About One hour and 10 minutes ago I was nervous because I knew that I was running late myself. I knew that I would not be there when I said that I would and this would mark me "Undependable". We would be off on the wrong foot and it would be a bad start to what I would hope could have the possibility of a beautiful relationship.
But now....
but Now, here I am. In my apartment. Alone.
It started with an "I'm running late..." You have gotten that phone call before. At first I did not think anything of it. He said "Yeah just wait for me in the parking lot, I will be there in 10 minutes." After 20 minutes had passed I called. "Listen, this is TOTALLY not me, I am so sorry, I got tied up doing this thing for a friend, and blah blah blah blah blah."
"It's okay," I assured him. I didn't want him to think I was anxious on our first date. He told me that he would meet me in 5 minutes. That was 40 minutes ago. He told me to wait in the parking lot and I told him I thought I should just wait at my apartment.
Now I am glad that I am not still in the parking lot. 20 minutes of waiting and I was already on the drug store to buy the razors, Lord knows what would have happened if I had been stuck waiting any longer.

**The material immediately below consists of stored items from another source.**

compound & symmetry & case & lab value & method & remark & result \\
\hline
L12 HfRh₃(111) slab & - & 11.2 Å film & - & rev-vdW-DF2 & doubtful: it includes the strain energy of another functional's geometry & E_surf 2.50 J m-2 \\
HfSeS & #164 & I-on-Se substitution (site 1 of 2), 1 in 16 & - & PBE+rVV10L & doubtful & total spin magnetic moment of the cell 0.217 Bohr magnetons; highest spin magnetic moment among all atomic sites 0.032 Bohr magnetons \\
3R-molybdenum(IV) telluride & - & sheet, 1 layer & bulk MoTe2 (P63/mmc): smallest direct gap = 1.03 eV (room-temperature photoluminescence) & rVV10 & - & theoretical min. direct gap 1.026 eV \\
Sc₂Ge₂Te₅ & #164 & Sb-on-Te substitution (next to 3 Sc), 1 in 20 & - & PET-OMat-S (machine-learned potential) & doubtful: it includes the strain energy of another functional's geometry & substitutional energy 1.95 eV \\
umangite (Cu₃Se₂) & - & (100) facet, 12.5 Å film & - & r2SCAN & - & N(E) within ~0.2 eV of EF 0.681 states/eV per atom \\
BiSb₃SeTe₅ & #8 & - & - & PBE+D3(BJ) & - & unit-cell edge length a 20.04 Å; b-axis lattice constant 4.260 Å; unit-cell edge length c 7.372 Å; theoretical density 6.866 g/cm3; mean nearest-neighbor separation 2.967 Å; lattice angle β of the conventional cell 97.11 ° \\
HgIn2Se4 & C2 & - & HgIn2Se4 (defect chalcopyrite, I-4): density = 6.3 g/cm³ & r2SCAN & - & unit-cell edge length a 8.408 Å; b-axis lattice constant 11.66 Å; unit-cell edge length c 5.946 Å; theoretical density 6.008 g/cm3; mean nearest-neighbor separation 2.621 Å; average distance from In to its 4 nearest neighbors 2.611 Å \\
CuAlSnO₄ & #74 & - & - & r2SCAN+D3(BJ) & - & highest spin magnetic moment among all atomic sites 0.072 Bohr magnetons \\
HgP₄(010) slab & #14 & 7.8 Å film & - & r2SCAN & - & ionization potential 5.08 eV \\
Hf2ZrTiO8 & I-42m & neutral Hf vacancy, 24-atom cell & - & PBE & - & total spin magnetic moment of the cell 1.999 Bohr magnetons; highest spin magnetic moment among all atomic sites 0.531 Bohr magnetons \\
TiCuAl₄ & #65 & Fe-on-Cu substitution, 1 in 4 & - & r2SCAN & - & N(E) within ~0.4 eV of EF 0.431 states/eV per atom \\
Hg₆SeTe₅(010) slab & #8 & 20.5 Å film & - & PBEsol & - & electron affinity (EA) 4.82 eV \\
Ge2BiSb3Te8 & Pm & - & - & rev-vdW-DF2 & doubtful: the gap is so narrow that the bands may be inverted & electron effective mass 0.12 m_e \\
Zr4CN3 & Pm-3m & - & - & PBE & - & N(E) within ~0.4 eV of EF 0.280 states/eV per atom \\
Zn₄Te₃Se & #215 & - & - & Stillinger-Weber (force field) & - & V/N 26.9 Å^3/atom \\
Pb₂SSe(112̄0) slab & #166 & 8.6 Å film & - & r2SCAN & - & electron affinity (EA) 3.37 eV \\
wurtzite indium monoantimonide(112̄0) slab & - & 4.7 Å film & - & PBE & - & E_surf 0.27 J m-2 \\
InAlN₂(112̄0) slab & #156 & 10.0 Å film & Al0.5In0.5N (alloy, wurtzite, P63mc): optical gap = 2.56 eV (film, sputtered on sapphire, degenerate n-type 10^20-10^21 cm-3, Burstein-Moss shifted) & LDA & - & theoretical min. direct gap 1.043 eV \\
In₂Al₃As₅(112̄0) slab & #160 & 4.1 Å film & - & PBEsol & - & E_surf 0.55 J m-2 \\
SrPb(010) slab & #63 & 18.6 Å film & - & r2SCAN & - & theoretical band gap 0.00 eV \\
delta-GaSe & P63mc & - & GaSe (P63mc): band gap = 2.3 eV (film, 3 layers, 77 K, scanning tunnelling spectroscopy) & HSE06@PBE & - & theoretical min. direct gap 1.688 eV \\
alpha-diplatinum silicide & - & Pd-on-Pt substitution, 1 in 16 & - & PBEsol & - & substitutional energy 0.08 eV \\
MnP-type NiSi & Pnma & (001) surface, 11.0 Å film & - & r2SCAN & - & E_surf 2.06 J m-2 \\
TaNbAsP(010) slab & #44 & 3.4 Å film & - & PBEsol & - & E_vac − EF 4.98 eV \\
SnGe₂Si₃N₈ & #6 & neutral Si-site vacancy (site 1 of 3), 28-atom cell, from the pure elements & - & LDA & doubtful: it includes the strain energy of another functional's geometry & defect formation energy 7.66 eV \\
InAlAsP(112̄0) slab & #156 & 8.2 Å film & - & HSE06@PBE & - & electron affinity (EA) 3.47 eV \\
ZrTiSi₄ & #11 & - & - & PBE & - & N(E) within ~0.4 eV of EF 0.284 states/eV per atom \\
TaB (tantalum monoboride) & #225 & (001) facet, 11.5 Å film & TaB (Cmcm): work function = 2.89 eV & PBE & - & E_vac − EF 4.93 eV \\
Fe₂Ni₃(100) slab & #12 & 10.7 Å film & - & PBEsol & - & N(E) within ~0.2 eV of EF 1.007 states/eV per atom; degree of spin polarisation around EF -67.55 %; highest spin magnetic moment among all atomic sites 2.879 Bohr magnetons \\
In₂TeSe & #160 & sheet, 1 layer & - & PBE+D3(BJ) & - & ΔEf -0.28 eV atom⁻¹ \\
Nb₂WMo & #10 & Sc-on-Nb substitution, 12.5% Sc & - & PBE & - & unit-cell edge length a 2.810 Å; b-axis lattice constant 4.553 Å; unit-cell edge length c 5.378 Å; ⟨d⟩ from the doped site to its 8 NNs 2.838 Å; relative change in volume per atom 0.751 % \\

When I got home I made myself busy. I did all of the dishes in the sink (including the ones left by my roommate). I cleaned off ALL of the countertops in the kitchen and then cleaned off the sink and countertop in my own bathroom. I have already made my bed.
After 30 minutes had passed from the initial 5 that I was promised I decided it was an ample amount of time for me to have waited to call him back.
I called.
It rang.
Voicemail.
It's official. I am being stood up.
Now I am hungry. I did not get to go to yoga. We had originally planned on going to a yoga class together. I had been excited about this for a number of reasons. I have not been to a class in over a year and I need to get back into the swing of things. I had rested assure that if I did not turn out to be all that he had hoped for in person then I would have at least gotten one yoga class behind my belt.
Now what do I have to show for this night?
An empty stomach, a flabby ass, and an overwhelming emptiness that creeps up when shit like this happens.
The empty feeling doesn't spring from the fact that it was THAT individual that stood me up. It really doesn't even come from being stood up. The origin lies within the simple sadness of the idea that nobody out there wants to be with me. Its an idea, not a reality. Of course I understand this part, but you have to know what feeling I am talking about, when all you want to do is get into the bathtub and stay until it goes cold on you and your skin wrinkles up.
I'll call one more time.
And then I will call Domino's (he's the only boyfriend that ALWAYS delivers).